What is the explanation for capitalism’s repeated crises?
We have ‘external shocks’, Keynesian ‘poor animal spirits’, ‘greedy bankers’, ‘central bank mismanagement’ etc. All fail because economics has a flawed subjective theory of value (marginalism).
The classical economists were getting close with their concept of ‘natural prices’ & ‘market prices’. Although based upon labour time, they wrongly used individual commodity labour times rather than a concept of how much individual commodities could command of society’s limited labour time.
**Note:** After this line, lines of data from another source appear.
Properties predicted by machine learning for real and hypothetical materials (not simulated directly).

ML-r²SCAN+rVV10 run on a-In₁₅.₃Nb₁₁.₉Hf₆.₈O₆₆.₁ (remark: a learned potential made the glass) finished: E = 103 GPa
ML-r²SCAN run on Ta7B2 [Pmc21] finished: predicted bandgap = 0.00 eV
an ML model of a learned potential run on a-Al₂₂.₁Si₁₁.₆Mg₅O₆₁.₃ finished: mass density (ρ) = 2.67 g/cm³
ML-r²SCAN run on amorphous As65Sr29Si6 oxide (remark: a learned potential made the glass) finished: static dielectric constant = 9.7
ML-r²SCAN run on (001)-oriented Y₅CuAl₄ surface [P4/mmm] finished: work function Φ = 3.76 eV
ML-r²SCAN run on Sr₃Mn₂Ge₇ [Cmmm] finished: plasma energy = 2.82 eV
ML-r²SCAN run on Au2Sr2Ge2O7 [P-3] finished: me* = 0.50 m_e
ML-r²SCAN run on Mo [Im-3m], dilute Ga solute finished: impurity solution energy relative to its pure element = -0.22 eV
an ML model of a dielectric-dependent hybrid with spin–orbit coupling run on β-Al1.5In0.25Ga0.25O3/β-Al0.25In0.25Ga1.5O3 on β-Al1.25In0.5Ga0.25O3(010) (remark: this method failed a lab check) finished: band offset VBM(first layer) − VBM(second layer) = -0.22 eV
ML-HSE06 run on TaSnH [P6̄m2] finished: predicted bandgap = 0.00 eV
ML-r²SCAN with HSE06 band edges run on CoSn₂/ZnO (0001̄) interface (remark: this method failed a lab check) finished: n-type barrier height = 0.38 eV
ML-r²SCAN run on NbSb [Pnma], (411) surface finished: surface energy = 1.22 J/m²
ML-r²SCAN+rVV10 run on ML PbI₂ in contact with Au (100) finished: unrelaxed work of separation W_sep = 0.44 J/m²
ML-HSE06 run on Li₆I₃BrCl₂ [R3m] finished: predicted bandgap = 5.18 eV
ML-r²SCAN+rVV10 run on Y(0001) on TiSi(001) (FeB structure) (remark: this method failed a lab check) finished: separation work = 2.76 J/m²
ML-r²SCAN run on La₄Au₂O₉ [P4̄2₁c] finished: predicted bandgap = 2.22 eV
ML-r²SCAN+rVV10 run on F-43m GaAs(110) on P-1 Mg2V2O7(001) (remark: this method failed a lab check) finished: ideal work of separation (W_sep) = 0.40 J/m²
ML-r²SCAN run on amorphous Si49Li35Bi16 oxide (remark: a learned potential made the glass) finished: static dielectric constant = 8.3
ML-PBEsol run on Ba₂CRu₂N₂ [Cmce] finished: shear modulus = 36.5 GPa
ML-r²SCAN run on TiTaSnC [P-6m2] finished: intrinsic resistivity at 300 K = 17.9 μΩ-cm
ML-r²SCAN run on (261̄)-oriented Li₈Th₃ZrS₁₂ surface [C2] finished: surface energy = 0.51 J/m²
ML-r²SCAN run on CuThS3 [P21/c] finished: ε_elec from r2SCAN = 9.0
ML-r²SCAN+rVV10 run on ML GaSe in contact with Hf (101̄0) finished: unrelaxed work of separation W_sep = 5.00 J/m²
ML-r²SCAN run on yttrium-magnesium-copper metallic glass (69 at.% Y, 21 at.% Mg and 10 at.% Cu) (remark: a learned potential made the glass) finished: mass density (ρ) = 4.29 g/cm³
Values estimated by a neural network for known or invented materials

ML-r²SCAN+D4 gives the (10-14) surface of PtInTe3Br (P-3m1) a work function of 5.3 eV.
an ML model of a learned potential gives amorphous Si19As7Te74 a density ρ of 4.8 g/cc.
ML-r²SCAN with HSE06's shift predicts that amorphous B₂O₃/P₂O₅-doped SiO₂ (15.7 mol% B₂O₃ and 4.8 mol% P₂O₅) (remark: a learned potential made the glass; this method failed a lab check) has an estimated Tauc gap of 8.1 eV.
ML-r²SCAN predicts that a dilute S solute in Cu (Fm-3m) has a ΔH_sol (elemental solute reference) of 0.7 eV.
Estimates, from a fitted model

Columns: ML-estimated lattice parameter c [nm]; ML-estimated modulus of rigidity [GPa]; ML-estimated Vickers hardness H_V [HV]; ML-estimated highest phonon frequency [cm⁻¹]
BaMg2FeH8 (P-3m1): 0.745 35 397 1800
In0.8Pb0.2 (I4/mmm): 0.712 6.1 32.4 100
ZnCaCl$_{4}$ (I4$_{1}$/a, tetragonal): 1.283 11 81 300
Zn$_{2}$NiBa$_{2}$As$_{2}$O$_{2}$ (I4/mmm, tetragonal): 2.055 38 478 420
IrNdSr$_{3}$O$_{6}$ (R$\bar{3}$c, rhombohedral): 1.202 56 740 620
CoBaSbF (P4/nmm, tetragonal): 0.918 29 336 290
Bi$_{2}$InBrO$_{4}$ (P4/mmm, tetragonal): 0.885 35 291 540
Y$_{0.15}$Lu$_{0.85}$MnO$_{3}$ (P6$_{3}$cm, hexagonal): 1.187 76 1466 720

Predictions of a model fitted to DFT for materials that may not exist (not first-principles results):

- Ni2HfCa (Fm-3m), (110) surface: ML-DFT-PBEsol work function Φ 3.2 eV
- In5La4 (P6_3/mcm, hexagonal): ML-r2SCAN, quasi-harmonic to first order mean linear thermal expansion coefficient at 300 K from r2SCAN 15 10⁻⁶/K
- orthorhombic Ir2Si(010)/orthorhombic GeS(100) interface: ML-r2SCAN+rVV10 with HSE06 band edges (remark: this method failed a lab check) n-type barrier height 0.8 eV
- NbS2Sn (P-6m2, hexagonal): ML-DFT-r2SCAN estimated bandgap energy 0.0 eV
- Bi2MoTe2(0001) surface (R-3m, rhombohedral): ML-DFT-PBEsol work function Φ 4.4 eV
- CrLa3Mn2N9Th4 (P-6m2, hexagonal): ML-r2SCAN+rVV10 bulk modulus 156 GPa
- trigonal Ta2C(10-10)/tetragonal SrS2(112) interface: ML-r2SCAN+rVV10 with HSE06 band edges (remark: this method failed a lab check) n-type barrier height 1.0 eV
- O8PtS2Sr (P-1, triclinic): ML-DFT-r2SCAN formation energy -1.7 eV/atom
- Br6Fr2Sn (Fm-3m, cubic): ML-r2SCAN+rVV10 electron effective mass m* 0.4 m0
- Ca3In2Si3O12 (Ia-3d), Cr on In's site: ML-DFT-HSE06 (remark: further charges may be stable) donor level (+/0) above Ev 1.2 eV
- Cu2K2S4Th (C2/m, monoclinic): ML-r2SCAN+rVV10 effective mass of a hole (m*h) 1.3 m0
- a-ZrO2 with a crystalline IrNb metal gate, with 4.5 interfacial O atoms per nm²: ML-DFT-r2SCAN (remark: a learned potential made the glass; this method failed a lab check) effective workfunction Φ_eff 4.3 eV
- Cu2CdGeS4 (I-42m), neutral Cd vacancy, Cd-rich: ML-DFT-r2SCAN E_form 1.9 eV
- Cu2ZnGeS4 (I-42m), Li on Cu's site, in the growth that favours it most: ML-r2SCAN with HSE06 band edges (remark: further charges may be stable) formation energy with the Fermi level at midgap 0.2 eV
- Sc2ZrO5 (Pmmn): ML-r2SCAN, quasi-harmonic to first order mean linear thermal expansion coefficient at 300 K from r2SCAN 7 10⁻⁶/K
- Cl4NaNbO (C2, monoclinic): ML-r2SCAN+rVV10 formation energy -2.0 eV/atom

ML estimates for known or invented materials (not calculations):

Compound; Space group; Method; Remark; Highest Γ-point phonon frequency [cm^-1]
HfZrCo2Sb2; Pm; ML-r²SCAN; without LO-TO splitting; 255
Sr2Zn2O2PoS; P3m1; ML-r²SCAN; without LO-TO splitting; 585
Sr2Cu3; Cmce; ML-r²SCAN; without LO-TO splitting; 195
Cd2Se5; C2/c; ML-r2SCAN+rVV10; without LO-TO splitting; 262
ZnNiTe2; P6_3/mmc; ML-PBEsol+U; without LO-TO splitting; 217
RaPb4O5; P4/n; ML-HSEsol; without LO-TO splitting; 567
Y2FeRhGa4; Amm2; ML-r²SCAN; without LO-TO splitting; 237
Rb3ZnNi2F9; P-3m1; ML-r2SCAN+U; without LO-TO splitting; 490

Estimates, from a fitted model

ML-estimated θ_D [K]
Ga2Cr2Eu: 260
RbNaPdC2: 230
Ca1.5Ce3.5FePb3 (P63/mcm): 180
K12Sn4Au18.9Pb2.1: 140
EuCo13: 390
YB2Rh5: 380
Mn3BSi: 590
ZnSeS0.9O2.1: 270
VGeS3: 290
Cu2CdAs2 (No. 139): 210
DySi2Co3: 520
BaAg2SnTe0.02Se3.98: 160
K0.25Na0.75Co2Sb2: 220
Ti3ZrCN: 550
Pr(Bi3Pd)4: 140
ScAsIr: 270
PrCO2: 330
As3Te4: 180
Nb9As7Ni (No. 174): 380
BaSb: 180
CCr3Ge (No. 113): 520
LiCuAs2 (No. 129): 280
ZrNiGe2 (Cmcm): 400
ZnSiSb2: 280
# Surrogate-model predictions for real and hypothetical materials (not calculations)

Mg8Ag2AuN [P2/m] by ML-r2SCAN meta-GGA -> maximum plasma energy ħω_p 5.5 eV
Ca₂YbNbO₆ [P2₁/c], T = 300 K by ML-r2SCAN+U -> constant-volume heat capacity 2.6 MJ/(m³ K)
# Properties predicted by machine learning for known or invented materials (not calculations)

Task: estimate the ML-r2SCAN+rVV10 result for bilayer CdC4H2O4(H2O)2 (remark: this method failed a lab check).
Answer: work of separation 0.58 J/m²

Compound & Symmetry & Method & Remark & Result \\
\hline
Cu₂InGaS₄ & I4̄ & ML-r²SCAN & - & high-frequency dielectric constant ε_∞ (r2SCAN) 7.9 \\
Na2FeCl4 & Pbam & ML-HSE & - & ε_inf 2.8 \\
Ti₂Ge & P6̄2m & ML-r²SCAN & - & resistivity ρ at 300 K 38 μΩ·cm \\
Ca2N & R-3m & ML-r²SCAN+rVV10 & without LO-TO splitting & maximum zone-center phonon frequency (no LO-TO splitting) 424 1/cm \\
Predictions of a model fitted to DFT

Within ML-HSE06 with spin–orbit coupling, the junction between In0.375Ga0.625P0.3125Sb0.6875 and In0.5Al0.5As0.375P0.625 grown on InAs(001) (remark: this method failed a lab check) is found to have a hole barrier from the first layer into the second of 0.66 eV.
Within ML-r2SCAN+rVV10 with HSE06 band edges, a Cu(001)/ScN(001) stack is found to have an electron barrier of -0.18 eV.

According to ML-HSE06, the (110) surface of Ag3HfH7 in Cm (from the bulk band edges) has an electron affinity of 3.13 eV.

According to ML-r²SCAN, the (001) surface of Gd8Ti4O19 in P-1 (from the bulk band edges) has an electron affinity of 2.15 eV.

It was Marx that led the way of integrating labour values with the market. Das Kapital shows how ‘labour values’ become ‘prices of production’ (market equalisation of profit rates), which become ‘market prices’ (ebb & flow of supply & demand), & how these prices in aggregate can become inflated by excessive credit – crises of ‘overproduction’ whereby aggregate prices exceed aggregate values. It is this overproduction that allows production to grow temporarily beyond what the market can realise in the longer run (the credit system separates the act of purchasing from the act of paying). People & organisations are paying with credit that has no basis in realised labour values & will never be realised. The chain of credit breaks, fictitious capital along with real productive capital gets devalued & we have a recession. The law of value reasserts itself & prices are brought back into line with values. Printing more money just ‘kicks the can down the road’ & creates an even bigger problem to eventually be addressed. After more than half a century of fiat money, capitalism now faces its biggest crisis.